▶ Exercise instructions
Using the passage on horses and the shrinking bison herds, explain in one to three sentences why the number of horses in the West by the time of Lewis and Clark is called significant.

▶ Passage shown
====
Some of the other factors that were involved in this shrinking of the bison herds by the middle of the 19th century include things like this: Horses had been absent from North America for about 10,000 years. They had become extinct during the Pleistocene extinction. They had survived in Asia and Africa, astonishingly enough, but horses had all become extinct in the Americas. When the Europeans arrived, though, they returned horses. And in one of the interesting ecological stories of the American West, horses are able to go feral in the American West extraordinarily easily, probably because they are returning to a former . . . an ecology that they had evolved to.

And so, not only are Indians beginning to acquire horses in large numbers after the Pueblo revolt against the Spaniards in New Mexico in 1680 — the Pueblo Indians captured the Spanish horse herds and began trading them to other groups, so that within fifty years after that revolt, most of the Indians in the West had horses. But horses also began going feral in the West about that time, so that by 1800 it's been estimated that south of the Arkansas River alone there were probably two million wild horses.

In other words, by the time of Lewis and Clark, there may have been as many as three million wild horses in the West, and by that time perhaps a quarter to a half million Indian-owned horses. The reason this is significant is because horses have, in some ecologies, a dietary overlap with buffalo that runs as high as 80 percent. So buffalo suddenly, by the 17th, 18th, and 19th centuries, are beginning to compete with one of their old grazing competitors from 10,000 years before — with horses. And horses, then, simply by their very presence, began to reduce the available forage for buffalo.

So that's yet another factor that most traditional histories have not tried to figure into the mix.
====
▶ Supplied information
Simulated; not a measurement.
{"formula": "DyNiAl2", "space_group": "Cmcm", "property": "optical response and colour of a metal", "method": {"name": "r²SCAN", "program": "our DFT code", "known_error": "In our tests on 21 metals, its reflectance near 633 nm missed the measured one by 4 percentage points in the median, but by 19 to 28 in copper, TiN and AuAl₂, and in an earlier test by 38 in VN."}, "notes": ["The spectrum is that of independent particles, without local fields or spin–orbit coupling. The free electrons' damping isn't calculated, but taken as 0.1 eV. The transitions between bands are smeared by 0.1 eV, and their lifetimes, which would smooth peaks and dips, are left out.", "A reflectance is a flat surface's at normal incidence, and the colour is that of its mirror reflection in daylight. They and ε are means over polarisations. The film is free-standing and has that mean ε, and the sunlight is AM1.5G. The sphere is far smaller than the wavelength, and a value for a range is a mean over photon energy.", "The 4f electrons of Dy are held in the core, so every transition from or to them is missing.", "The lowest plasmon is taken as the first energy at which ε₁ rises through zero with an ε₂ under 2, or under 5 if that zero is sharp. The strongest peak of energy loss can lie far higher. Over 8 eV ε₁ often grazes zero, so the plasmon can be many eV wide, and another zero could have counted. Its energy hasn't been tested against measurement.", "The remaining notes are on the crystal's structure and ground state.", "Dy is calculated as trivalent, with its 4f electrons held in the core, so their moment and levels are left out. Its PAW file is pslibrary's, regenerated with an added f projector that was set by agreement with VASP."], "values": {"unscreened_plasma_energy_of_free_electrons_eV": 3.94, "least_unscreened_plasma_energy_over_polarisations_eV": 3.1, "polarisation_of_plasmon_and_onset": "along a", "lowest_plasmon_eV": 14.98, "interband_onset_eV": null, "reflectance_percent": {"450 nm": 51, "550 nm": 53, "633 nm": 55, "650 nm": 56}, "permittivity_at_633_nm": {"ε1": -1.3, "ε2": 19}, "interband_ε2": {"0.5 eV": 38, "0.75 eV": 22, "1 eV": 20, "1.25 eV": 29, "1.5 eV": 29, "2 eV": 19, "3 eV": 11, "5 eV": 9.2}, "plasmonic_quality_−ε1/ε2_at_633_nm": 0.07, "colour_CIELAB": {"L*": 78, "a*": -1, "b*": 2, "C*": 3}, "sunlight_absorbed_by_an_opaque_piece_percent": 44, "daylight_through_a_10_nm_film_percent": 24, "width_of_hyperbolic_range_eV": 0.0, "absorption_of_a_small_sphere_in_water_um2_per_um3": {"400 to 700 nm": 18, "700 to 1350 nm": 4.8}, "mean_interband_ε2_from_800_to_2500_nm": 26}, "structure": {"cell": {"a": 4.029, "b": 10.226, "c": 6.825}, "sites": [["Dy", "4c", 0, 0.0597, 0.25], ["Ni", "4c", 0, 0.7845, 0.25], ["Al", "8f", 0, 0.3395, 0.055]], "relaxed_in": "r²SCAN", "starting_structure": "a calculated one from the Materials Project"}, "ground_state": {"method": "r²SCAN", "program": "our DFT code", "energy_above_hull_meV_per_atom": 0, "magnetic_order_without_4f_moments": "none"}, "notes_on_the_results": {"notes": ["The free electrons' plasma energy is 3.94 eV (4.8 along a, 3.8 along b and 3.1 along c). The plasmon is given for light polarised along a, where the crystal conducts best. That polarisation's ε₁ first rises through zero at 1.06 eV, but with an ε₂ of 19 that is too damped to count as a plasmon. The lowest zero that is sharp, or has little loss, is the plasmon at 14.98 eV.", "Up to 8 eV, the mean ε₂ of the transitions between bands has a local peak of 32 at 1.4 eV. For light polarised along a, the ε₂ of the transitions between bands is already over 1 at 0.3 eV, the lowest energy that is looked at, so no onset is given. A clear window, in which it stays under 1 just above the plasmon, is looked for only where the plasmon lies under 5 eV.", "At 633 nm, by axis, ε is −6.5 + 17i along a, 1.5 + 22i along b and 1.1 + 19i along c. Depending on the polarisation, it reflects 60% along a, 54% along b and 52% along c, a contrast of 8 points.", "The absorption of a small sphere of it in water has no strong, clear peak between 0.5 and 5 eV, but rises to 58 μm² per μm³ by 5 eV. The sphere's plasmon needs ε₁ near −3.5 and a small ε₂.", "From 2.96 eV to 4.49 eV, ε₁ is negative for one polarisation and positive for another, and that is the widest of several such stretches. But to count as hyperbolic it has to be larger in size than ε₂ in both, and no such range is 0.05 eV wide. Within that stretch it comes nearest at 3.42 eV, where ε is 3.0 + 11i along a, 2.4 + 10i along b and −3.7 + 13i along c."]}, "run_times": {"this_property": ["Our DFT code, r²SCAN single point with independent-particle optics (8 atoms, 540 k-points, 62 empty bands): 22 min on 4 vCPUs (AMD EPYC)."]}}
====
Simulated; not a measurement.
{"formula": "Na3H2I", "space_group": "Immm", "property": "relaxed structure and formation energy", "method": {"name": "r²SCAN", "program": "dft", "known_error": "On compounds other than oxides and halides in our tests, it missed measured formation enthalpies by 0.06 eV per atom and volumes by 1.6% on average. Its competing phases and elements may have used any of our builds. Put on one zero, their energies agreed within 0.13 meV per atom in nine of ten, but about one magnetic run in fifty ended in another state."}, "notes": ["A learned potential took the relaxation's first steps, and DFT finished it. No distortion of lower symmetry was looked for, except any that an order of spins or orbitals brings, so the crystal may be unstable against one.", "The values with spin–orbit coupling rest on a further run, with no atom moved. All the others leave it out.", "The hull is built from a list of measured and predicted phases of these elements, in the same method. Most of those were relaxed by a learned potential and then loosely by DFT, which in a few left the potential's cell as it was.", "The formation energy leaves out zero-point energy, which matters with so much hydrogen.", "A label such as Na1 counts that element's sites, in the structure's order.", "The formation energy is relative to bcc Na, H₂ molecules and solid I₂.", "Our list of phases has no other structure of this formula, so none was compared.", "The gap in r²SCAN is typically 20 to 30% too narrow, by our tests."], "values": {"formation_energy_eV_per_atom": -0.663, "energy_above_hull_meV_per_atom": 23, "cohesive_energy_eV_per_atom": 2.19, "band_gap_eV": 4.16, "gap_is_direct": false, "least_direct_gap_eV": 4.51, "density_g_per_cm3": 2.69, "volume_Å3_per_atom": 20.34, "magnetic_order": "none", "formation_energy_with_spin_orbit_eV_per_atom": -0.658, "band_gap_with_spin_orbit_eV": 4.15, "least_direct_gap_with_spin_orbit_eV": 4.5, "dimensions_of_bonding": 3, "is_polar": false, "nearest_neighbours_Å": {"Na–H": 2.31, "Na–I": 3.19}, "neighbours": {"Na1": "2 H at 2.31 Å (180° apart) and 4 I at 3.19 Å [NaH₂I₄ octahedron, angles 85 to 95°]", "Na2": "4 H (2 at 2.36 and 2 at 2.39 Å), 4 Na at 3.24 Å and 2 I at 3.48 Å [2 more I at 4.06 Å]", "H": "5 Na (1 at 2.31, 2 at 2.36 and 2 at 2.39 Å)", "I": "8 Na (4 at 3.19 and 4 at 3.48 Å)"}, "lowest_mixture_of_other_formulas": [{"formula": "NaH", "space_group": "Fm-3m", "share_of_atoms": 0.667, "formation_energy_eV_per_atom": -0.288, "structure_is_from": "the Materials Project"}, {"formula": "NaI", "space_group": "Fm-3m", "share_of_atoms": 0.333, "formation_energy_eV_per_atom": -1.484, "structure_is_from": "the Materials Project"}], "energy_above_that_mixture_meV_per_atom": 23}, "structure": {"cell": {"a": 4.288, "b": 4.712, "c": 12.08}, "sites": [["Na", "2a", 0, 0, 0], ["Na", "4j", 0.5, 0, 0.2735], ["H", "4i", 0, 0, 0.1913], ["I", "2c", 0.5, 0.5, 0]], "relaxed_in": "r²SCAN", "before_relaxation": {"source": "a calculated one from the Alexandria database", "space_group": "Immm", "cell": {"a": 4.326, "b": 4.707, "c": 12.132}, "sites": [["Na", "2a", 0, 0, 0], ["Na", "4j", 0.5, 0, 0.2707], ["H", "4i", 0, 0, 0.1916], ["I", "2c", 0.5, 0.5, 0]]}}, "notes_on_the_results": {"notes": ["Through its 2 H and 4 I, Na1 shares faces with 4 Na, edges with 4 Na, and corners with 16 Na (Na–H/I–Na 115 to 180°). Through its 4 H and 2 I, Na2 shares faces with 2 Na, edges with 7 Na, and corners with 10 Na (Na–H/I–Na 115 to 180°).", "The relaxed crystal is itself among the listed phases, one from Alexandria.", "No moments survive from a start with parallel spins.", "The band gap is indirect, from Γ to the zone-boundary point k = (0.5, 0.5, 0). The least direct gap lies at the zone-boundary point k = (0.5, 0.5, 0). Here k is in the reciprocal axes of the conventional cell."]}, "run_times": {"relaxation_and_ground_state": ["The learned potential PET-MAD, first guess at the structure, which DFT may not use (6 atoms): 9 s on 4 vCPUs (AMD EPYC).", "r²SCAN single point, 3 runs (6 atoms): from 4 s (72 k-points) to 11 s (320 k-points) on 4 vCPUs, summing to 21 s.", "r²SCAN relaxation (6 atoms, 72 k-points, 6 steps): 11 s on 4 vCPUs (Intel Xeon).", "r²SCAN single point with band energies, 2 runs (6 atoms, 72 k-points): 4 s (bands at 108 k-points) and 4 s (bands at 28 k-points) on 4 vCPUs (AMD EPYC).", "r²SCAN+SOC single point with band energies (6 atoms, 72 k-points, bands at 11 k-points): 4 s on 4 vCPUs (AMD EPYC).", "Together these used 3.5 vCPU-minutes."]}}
====
▶ Solution for this task
The number is significant because horses have, in some ecologies, a dietary overlap with buffalo that runs as high as 80 percent. Buffalo therefore had to compete with horses, which by their very presence began to reduce the forage available to buffalo.